On Sat, Mar 28, 2020 at 12:30:50PM +0800, Zhenyu Ye wrote:
> Hi all,
>
> commit a6d60245 "Track which levels of the page tables have been cleared"
> added cleared_(ptes|pmds|puds|p4ds) in struct mmu_gather, and the values
> of them are set in some places. For example:
>
> In include/asm-generic/tlb.h, pte_free_tlb() set the tlb->cleared_pmds:
> ---8<---
> #ifndef pte_free_tlb
> #define pte_free_tlb(tlb, ptep, address) \
> do { \
> __tlb_adjust_range(tlb, address, PAGE_SIZE); \
> tlb->freed_tables = 1; \
> tlb->cleared_pmds = 1; \
> __pte_free_tlb(tlb, ptep, address); \
> } while (0)
> #endif
> ---8<---
>
>
> However, in arch/s390/include/asm/tlb.h, pte_free_tlb() set the tlb->cleared_ptes:
> ---8<---
> static inline void pte_free_tlb(struct mmu_gather *tlb, pgtable_t pte,
> unsigned long address)
> {
> __tlb_adjust_range(tlb, address, PAGE_SIZE);
> tlb->mm->context.flush_mm = 1;
> tlb->freed_tables = 1;
> tlb->cleared_ptes = 1;
> /*
> * page_table_free_rcu takes care of the allocation bit masks
> * of the 2K table fragments in the 4K page table page,
> * then calls tlb_remove_table.
> */
> page_table_free_rcu(tlb, (unsigned long *) pte, address);
> }
> ---8<---
>
>
> In my view, the cleared_(ptes|pmds|puds) and (pte|pmd|pud)_free_tlb
> correspond one-to-one.
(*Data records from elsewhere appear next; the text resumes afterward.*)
Simulation summary

Q: What does DFT-PBEsol give for a neutral Sc vacancy (site 2 of 2) in Sc3In3Ga2N8 (P2/m) (32-atom cell) (remark: doubtful: the moment doesn't fit the electron count, so bands are partly filled on this k-mesh)?
A: The total spin moment ms of the cell is 0.603 Bohr magnetons and the maximum atom-resolved spin moment is 0.058 Bohr magnetons.

Task: estimate the r2SCAN+rVV10 result for Cu_Sn in lanthanum tin oxide La2Sn2O7 (Fd-3m, cubic) (1 in 8).
Answer: total spin moment ms of the cell 1 Bohr magnetons and maximum atom-resolved spin moment 0.482 Bohr magnetons

Task: estimate the DFT-PBEsol result for a neutral H vacancy in BaHSI (P63mc) (32-atom cell).
Answer: total spin moment ms of the cell 1 Bohr magnetons

Task: estimate the OFR2 result for Ti_Y in yttrium molybdenum oxide Y3MoO6 (R-3, rhombohedral) (8.33% Ti) (remark: doubtful).
Answer: total spin moment ms of the cell 11 Bohr magnetons and maximum atom-resolved spin moment 2.383 Bohr magnetons

Q: What does TASK give for C_N in Y3NO3 (R-3m, rhombohedral) (1 in 4)?
A: The total spin moment ms of the cell is 1 Bohr magnetons and the maximum atom-resolved spin moment is 0.383 Bohr magnetons.

Q: What does r2SCAN+rVV10 give for neutral V_Fr (8-fold site) in Fr2AsP2 (Fmmm, orthorhombic) (30-atom cell)?
A: The total spin moment ms of the cell is 0.976 Bohr magnetons and the maximum atom-resolved spin moment is 0.054 Bohr magnetons.

Task: estimate the DFT (r2SCAN) result for S_F (site 1 of 2) in Li5HF4 (R-3m, rhombohedral) (1 in 16).
Answer: total spin moment ms of the cell 1 Bohr magnetons and maximum atom-resolved spin moment 0.461 Bohr magnetons

Q: What does r2SCAN+rVV10 give for Co_Ag (site 1 of 2) in Ag2HgGeTe4 (I-4, tetragonal) (1 in 8) (remark: doubtful: the moment doesn't fit the electron count, so bands are partly filled on this k-mesh)?
A: The total spin moment ms of the cell is 2.359 Bohr magnetons and the maximum atom-resolved spin moment is 2.094 Bohr magnetons.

Simulation summary

Formula  Symmetry  Functional  Formation energy [eV/atom]
KAm(SO4)2  No. 2  r²SCAN  -2.13
YZrAs2  P4/mmm  r²SCAN  -1.50
ZrIrSi  No. 189  r²SCAN  -1.16
cesium hexafluoroniobate(V)  No. 148  r²SCAN  -3.43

DD-PBE0 predicts that SiS$_2$ [#137] (in the unit cell of GeS$_2$) has a calculated band-gap energy of 2.92 eV. AM05 predicts that PbRhCl$_6$ (lead rhodium chloride) [#166] (in the unit cell of BaRhCl$_6$) has a calculated band-gap energy of 0.00 eV. PET-OMat-S (machine-learned potential) gives antifluorite Na2S [Fm-3m] a volume of 23.6 Å³/atom. In experiments on it, the volume is 23.39 Å³/atom (diffraction). SevenNet-0 (machine-learned potential) gives the V-Mo-Fe compound V$_2$MoFe [#225] a bulk modulus of 184 GPa. r2SCAN+rVV10 gives SnPb$_2$MgTe$_3$S [#6] an enthalpy of formation of -0.61 eV per atom. r2SCAN-L predicts that the Ti-Ag-Zn compound TiAg$_2$Zn [#139] has a DOS within ~0.2 eV of E$_F$ of 0.535 states/eV per atom and an average Fermi velocity of 3.922 10⁵ m/s. PBEsol predicts that Rb$_2$AuI (rubidium gold iodide) [#160] has a lowest optical phonon frequency at Γ (imaginary shown as negative) of 40.60 cm⁻¹, a ⟨ε$_∞$⟩ of 3.346, a n$_∞$ (orientational average) of 1.829 and a birefringence n$_∥$ − n$_⊥$ relative to the optic axis of 0.052. HSE06 gives LaAuO$_3$ (lanthanum gold oxide) [#40] a mass density of 8.445 g cm⁻³, a mean NN distance of 2.070 Å, a lattice constant a of 5.675 Å, a b of 13.16 Å, a lattice constant c of 4.041 Å and an average distance from the Au site to its 4 nearest neighbors of 1.983 Å.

So we should set cleared_ptes in pte_free_tlb(),
> then use it when needed.

So pte_free_tlb() clears a table of PTE entries, or a PMD level entity,
also see free_pte_range(). So the generic code makes sense to me. The
PTE level invalidations will have happened on tlb_remove_tlb_entry().

> I'm very confused about this. Which is wrong? Or is there something
> I understand wrong?

I agree the s390 case is puzzling, Martin does s390 need a PTE level
invalidate for removing a PTE table or was this a mistake?